> Directions for this task
Everything from the first line of the material below through the line containing "S -1.585 1.527 -3.803" must be retyped exactly, and nothing past it.

---------- Data

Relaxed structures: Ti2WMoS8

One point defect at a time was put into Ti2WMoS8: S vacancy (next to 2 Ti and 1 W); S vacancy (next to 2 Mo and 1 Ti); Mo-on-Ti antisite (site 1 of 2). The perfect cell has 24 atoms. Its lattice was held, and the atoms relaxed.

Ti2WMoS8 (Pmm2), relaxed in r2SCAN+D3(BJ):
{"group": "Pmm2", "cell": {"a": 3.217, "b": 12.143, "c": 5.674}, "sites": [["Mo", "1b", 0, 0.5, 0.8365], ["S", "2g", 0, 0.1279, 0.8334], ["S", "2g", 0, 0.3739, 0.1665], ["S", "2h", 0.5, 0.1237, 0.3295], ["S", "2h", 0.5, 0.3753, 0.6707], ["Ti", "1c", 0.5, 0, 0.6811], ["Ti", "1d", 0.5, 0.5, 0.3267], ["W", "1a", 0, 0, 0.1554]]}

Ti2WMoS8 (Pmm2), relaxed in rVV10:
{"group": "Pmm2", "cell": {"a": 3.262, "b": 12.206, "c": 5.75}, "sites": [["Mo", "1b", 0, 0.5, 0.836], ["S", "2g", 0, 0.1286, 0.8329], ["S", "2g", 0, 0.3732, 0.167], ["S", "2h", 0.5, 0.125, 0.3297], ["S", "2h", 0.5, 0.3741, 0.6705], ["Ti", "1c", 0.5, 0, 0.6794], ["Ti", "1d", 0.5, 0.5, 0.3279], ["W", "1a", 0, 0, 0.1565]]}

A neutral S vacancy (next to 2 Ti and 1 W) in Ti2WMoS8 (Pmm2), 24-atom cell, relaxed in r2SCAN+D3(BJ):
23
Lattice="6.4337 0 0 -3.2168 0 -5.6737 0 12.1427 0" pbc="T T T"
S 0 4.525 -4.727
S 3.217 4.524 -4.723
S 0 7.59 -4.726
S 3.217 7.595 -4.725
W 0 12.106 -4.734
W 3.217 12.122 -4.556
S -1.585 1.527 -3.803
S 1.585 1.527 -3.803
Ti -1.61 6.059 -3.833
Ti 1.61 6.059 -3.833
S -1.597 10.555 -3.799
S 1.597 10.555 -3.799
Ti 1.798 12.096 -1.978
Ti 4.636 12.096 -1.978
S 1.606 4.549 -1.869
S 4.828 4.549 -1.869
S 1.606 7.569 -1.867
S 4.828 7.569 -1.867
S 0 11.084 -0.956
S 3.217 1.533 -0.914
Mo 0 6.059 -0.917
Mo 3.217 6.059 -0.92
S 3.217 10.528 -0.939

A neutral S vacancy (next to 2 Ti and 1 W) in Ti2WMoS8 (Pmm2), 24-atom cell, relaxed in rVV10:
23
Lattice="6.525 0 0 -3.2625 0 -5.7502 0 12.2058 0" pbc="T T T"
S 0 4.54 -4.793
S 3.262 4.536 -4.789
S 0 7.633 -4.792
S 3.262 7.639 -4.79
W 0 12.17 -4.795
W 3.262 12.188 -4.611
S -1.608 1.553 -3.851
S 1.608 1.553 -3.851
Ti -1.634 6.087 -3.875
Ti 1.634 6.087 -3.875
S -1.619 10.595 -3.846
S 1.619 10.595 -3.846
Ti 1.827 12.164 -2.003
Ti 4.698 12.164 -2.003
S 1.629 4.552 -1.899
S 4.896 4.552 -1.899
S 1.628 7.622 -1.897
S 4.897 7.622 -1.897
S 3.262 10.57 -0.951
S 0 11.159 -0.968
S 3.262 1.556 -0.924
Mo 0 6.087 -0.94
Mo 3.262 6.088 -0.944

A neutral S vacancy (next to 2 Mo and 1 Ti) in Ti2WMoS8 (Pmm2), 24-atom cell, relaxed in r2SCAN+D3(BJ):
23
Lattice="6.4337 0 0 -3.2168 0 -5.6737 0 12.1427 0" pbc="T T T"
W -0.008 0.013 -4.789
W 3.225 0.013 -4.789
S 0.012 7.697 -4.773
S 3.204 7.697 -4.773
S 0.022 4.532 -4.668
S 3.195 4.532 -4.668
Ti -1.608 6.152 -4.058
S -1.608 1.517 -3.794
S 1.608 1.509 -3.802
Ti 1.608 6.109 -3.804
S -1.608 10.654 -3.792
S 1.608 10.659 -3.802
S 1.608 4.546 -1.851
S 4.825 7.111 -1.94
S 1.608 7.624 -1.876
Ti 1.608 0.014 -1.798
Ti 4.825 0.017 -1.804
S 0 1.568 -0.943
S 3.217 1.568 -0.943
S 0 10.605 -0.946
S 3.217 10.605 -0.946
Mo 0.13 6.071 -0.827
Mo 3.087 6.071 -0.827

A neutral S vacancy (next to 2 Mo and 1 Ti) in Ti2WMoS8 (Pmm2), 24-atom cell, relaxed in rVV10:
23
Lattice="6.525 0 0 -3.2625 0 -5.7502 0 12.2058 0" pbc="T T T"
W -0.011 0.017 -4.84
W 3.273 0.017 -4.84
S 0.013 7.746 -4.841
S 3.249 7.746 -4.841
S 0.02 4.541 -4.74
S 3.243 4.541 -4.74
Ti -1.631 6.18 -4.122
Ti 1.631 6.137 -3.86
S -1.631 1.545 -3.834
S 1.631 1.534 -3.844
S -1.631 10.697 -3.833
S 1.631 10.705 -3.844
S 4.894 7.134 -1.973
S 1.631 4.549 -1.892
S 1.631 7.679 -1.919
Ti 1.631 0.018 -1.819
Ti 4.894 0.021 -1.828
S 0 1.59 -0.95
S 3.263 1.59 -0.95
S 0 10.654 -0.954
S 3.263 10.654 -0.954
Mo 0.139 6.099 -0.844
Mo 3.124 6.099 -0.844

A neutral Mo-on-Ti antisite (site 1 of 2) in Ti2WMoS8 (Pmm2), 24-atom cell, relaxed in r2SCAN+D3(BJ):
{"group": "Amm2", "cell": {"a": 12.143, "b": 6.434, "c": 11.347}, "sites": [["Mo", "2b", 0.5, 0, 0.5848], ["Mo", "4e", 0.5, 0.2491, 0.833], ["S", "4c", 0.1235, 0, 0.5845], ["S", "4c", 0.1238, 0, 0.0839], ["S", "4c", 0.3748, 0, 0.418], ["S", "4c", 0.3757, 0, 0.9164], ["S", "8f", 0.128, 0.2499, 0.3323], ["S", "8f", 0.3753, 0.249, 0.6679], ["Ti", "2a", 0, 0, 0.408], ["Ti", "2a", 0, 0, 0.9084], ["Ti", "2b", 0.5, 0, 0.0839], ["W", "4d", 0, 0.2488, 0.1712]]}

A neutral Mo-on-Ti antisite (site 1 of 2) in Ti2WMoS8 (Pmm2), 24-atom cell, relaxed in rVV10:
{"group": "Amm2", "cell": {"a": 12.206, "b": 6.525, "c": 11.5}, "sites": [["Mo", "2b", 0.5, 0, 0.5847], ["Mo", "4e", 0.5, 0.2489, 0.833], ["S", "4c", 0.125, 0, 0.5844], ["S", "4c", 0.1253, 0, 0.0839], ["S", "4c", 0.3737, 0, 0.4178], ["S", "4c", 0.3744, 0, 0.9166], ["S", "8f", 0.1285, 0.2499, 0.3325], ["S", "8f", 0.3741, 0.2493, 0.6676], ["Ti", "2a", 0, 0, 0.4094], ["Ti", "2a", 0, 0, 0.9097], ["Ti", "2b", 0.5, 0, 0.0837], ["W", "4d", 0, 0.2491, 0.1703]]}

--------------------

> Solution to this problem
Relaxed structures: Ti2WMoS8

One point defect at a time was put into Ti2WMoS8: S vacancy (next to 2 Ti and 1 W); S vacancy (next to 2 Mo and 1 Ti); Mo-on-Ti antisite (site 1 of 2). The perfect cell has 24 atoms. Its lattice was held, and the atoms relaxed.

Ti2WMoS8 (Pmm2), relaxed in r2SCAN+D3(BJ):
{"group": "Pmm2", "cell": {"a": 3.217, "b": 12.143, "c": 5.674}, "sites": [["Mo", "1b", 0, 0.5, 0.8365], ["S", "2g", 0, 0.1279, 0.8334], ["S", "2g", 0, 0.3739, 0.1665], ["S", "2h", 0.5, 0.1237, 0.3295], ["S", "2h", 0.5, 0.3753, 0.6707], ["Ti", "1c", 0.5, 0, 0.6811], ["Ti", "1d", 0.5, 0.5, 0.3267], ["W", "1a", 0, 0, 0.1554]]}

Ti2WMoS8 (Pmm2), relaxed in rVV10:
{"group": "Pmm2", "cell": {"a": 3.262, "b": 12.206, "c": 5.75}, "sites": [["Mo", "1b", 0, 0.5, 0.836], ["S", "2g", 0, 0.1286, 0.8329], ["S", "2g", 0, 0.3732, 0.167], ["S", "2h", 0.5, 0.125, 0.3297], ["S", "2h", 0.5, 0.3741, 0.6705], ["Ti", "1c", 0.5, 0, 0.6794], ["Ti", "1d", 0.5, 0.5, 0.3279], ["W", "1a", 0, 0, 0.1565]]}

A neutral S vacancy (next to 2 Ti and 1 W) in Ti2WMoS8 (Pmm2), 24-atom cell, relaxed in r2SCAN+D3(BJ):
23
Lattice="6.4337 0 0 -3.2168 0 -5.6737 0 12.1427 0" pbc="T T T"
S 0 4.525 -4.727
S 3.217 4.524 -4.723
S 0 7.59 -4.726
S 3.217 7.595 -4.725
W 0 12.106 -4.734
W 3.217 12.122 -4.556
S -1.585 1.527 -3.803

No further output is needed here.